▶ _EXERCISE_:
Nothing before the line containing "F 6.283 0 0" belongs in the answer; quote that line and all lines after it through the end of the material, word for word.

* * * * * * *

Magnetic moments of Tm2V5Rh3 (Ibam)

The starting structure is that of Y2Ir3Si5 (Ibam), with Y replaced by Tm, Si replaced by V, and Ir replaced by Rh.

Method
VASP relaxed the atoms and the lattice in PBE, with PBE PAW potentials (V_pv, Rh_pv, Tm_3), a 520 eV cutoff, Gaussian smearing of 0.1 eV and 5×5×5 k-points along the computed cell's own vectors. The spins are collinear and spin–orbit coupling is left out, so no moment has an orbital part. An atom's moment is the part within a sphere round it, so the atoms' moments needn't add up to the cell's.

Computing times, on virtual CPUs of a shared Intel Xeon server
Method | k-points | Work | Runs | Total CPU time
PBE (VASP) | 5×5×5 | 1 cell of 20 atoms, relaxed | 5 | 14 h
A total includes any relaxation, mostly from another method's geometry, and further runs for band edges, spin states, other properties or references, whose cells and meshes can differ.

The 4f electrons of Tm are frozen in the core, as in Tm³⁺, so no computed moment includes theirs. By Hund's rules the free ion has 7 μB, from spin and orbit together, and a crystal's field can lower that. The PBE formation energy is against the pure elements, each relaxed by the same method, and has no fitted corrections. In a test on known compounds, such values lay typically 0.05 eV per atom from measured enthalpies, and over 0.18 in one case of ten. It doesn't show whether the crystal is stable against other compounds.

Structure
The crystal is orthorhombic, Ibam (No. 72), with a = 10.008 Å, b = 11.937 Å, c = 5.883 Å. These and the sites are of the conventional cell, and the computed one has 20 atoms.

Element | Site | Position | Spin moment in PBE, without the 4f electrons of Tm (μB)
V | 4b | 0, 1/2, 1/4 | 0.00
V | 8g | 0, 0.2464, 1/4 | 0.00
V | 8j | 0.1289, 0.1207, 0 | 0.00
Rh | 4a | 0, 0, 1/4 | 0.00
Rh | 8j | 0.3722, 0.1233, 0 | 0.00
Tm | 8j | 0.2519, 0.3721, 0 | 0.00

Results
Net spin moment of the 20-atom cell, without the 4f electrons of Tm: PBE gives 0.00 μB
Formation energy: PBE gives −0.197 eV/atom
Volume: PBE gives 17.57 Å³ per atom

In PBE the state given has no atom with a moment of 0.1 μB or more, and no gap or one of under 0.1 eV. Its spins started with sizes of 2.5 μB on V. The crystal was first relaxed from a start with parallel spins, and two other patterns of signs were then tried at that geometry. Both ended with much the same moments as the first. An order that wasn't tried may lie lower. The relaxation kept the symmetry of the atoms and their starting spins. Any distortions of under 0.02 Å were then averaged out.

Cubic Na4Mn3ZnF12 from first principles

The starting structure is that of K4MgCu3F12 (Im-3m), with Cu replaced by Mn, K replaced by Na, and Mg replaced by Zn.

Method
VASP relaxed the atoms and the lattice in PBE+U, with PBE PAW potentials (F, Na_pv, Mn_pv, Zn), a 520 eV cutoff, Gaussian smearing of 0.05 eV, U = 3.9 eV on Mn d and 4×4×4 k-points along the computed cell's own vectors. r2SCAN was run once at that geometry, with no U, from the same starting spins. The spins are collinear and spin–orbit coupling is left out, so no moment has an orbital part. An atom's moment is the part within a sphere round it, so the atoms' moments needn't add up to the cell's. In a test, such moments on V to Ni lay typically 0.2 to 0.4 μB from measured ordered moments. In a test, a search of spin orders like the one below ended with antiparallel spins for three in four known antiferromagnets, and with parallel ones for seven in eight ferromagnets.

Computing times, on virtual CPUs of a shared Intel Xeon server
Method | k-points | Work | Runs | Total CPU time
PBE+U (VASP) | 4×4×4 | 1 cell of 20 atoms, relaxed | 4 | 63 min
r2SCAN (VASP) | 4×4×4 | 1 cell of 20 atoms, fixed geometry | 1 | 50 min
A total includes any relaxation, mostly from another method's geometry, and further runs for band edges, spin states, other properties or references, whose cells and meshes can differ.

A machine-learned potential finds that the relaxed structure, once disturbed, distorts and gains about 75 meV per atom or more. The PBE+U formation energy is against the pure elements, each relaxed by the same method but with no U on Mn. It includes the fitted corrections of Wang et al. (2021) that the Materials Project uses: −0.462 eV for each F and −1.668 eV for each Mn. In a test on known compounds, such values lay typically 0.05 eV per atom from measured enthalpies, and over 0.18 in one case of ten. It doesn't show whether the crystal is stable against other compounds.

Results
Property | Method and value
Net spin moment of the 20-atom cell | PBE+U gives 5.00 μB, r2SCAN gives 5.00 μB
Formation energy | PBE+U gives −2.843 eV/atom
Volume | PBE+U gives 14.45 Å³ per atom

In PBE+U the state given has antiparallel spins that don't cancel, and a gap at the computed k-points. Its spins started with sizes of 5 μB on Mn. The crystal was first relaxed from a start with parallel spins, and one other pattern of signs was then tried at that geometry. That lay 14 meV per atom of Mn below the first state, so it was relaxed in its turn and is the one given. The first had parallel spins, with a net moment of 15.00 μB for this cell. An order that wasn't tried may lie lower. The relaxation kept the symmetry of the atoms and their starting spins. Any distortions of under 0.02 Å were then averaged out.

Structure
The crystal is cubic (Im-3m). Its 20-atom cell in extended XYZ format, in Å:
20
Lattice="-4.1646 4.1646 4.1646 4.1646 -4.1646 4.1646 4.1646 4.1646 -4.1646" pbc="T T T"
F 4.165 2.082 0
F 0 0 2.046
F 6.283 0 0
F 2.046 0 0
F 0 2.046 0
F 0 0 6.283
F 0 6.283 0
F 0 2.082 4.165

* * * * * * *

▶ _SOLUTION FOR THIS EXERCISE_:
F 6.283 0 0
F 2.046 0 0
F 0 2.046 0
F 0 0 6.283
F 0 6.283 0
F 0 2.082 4.165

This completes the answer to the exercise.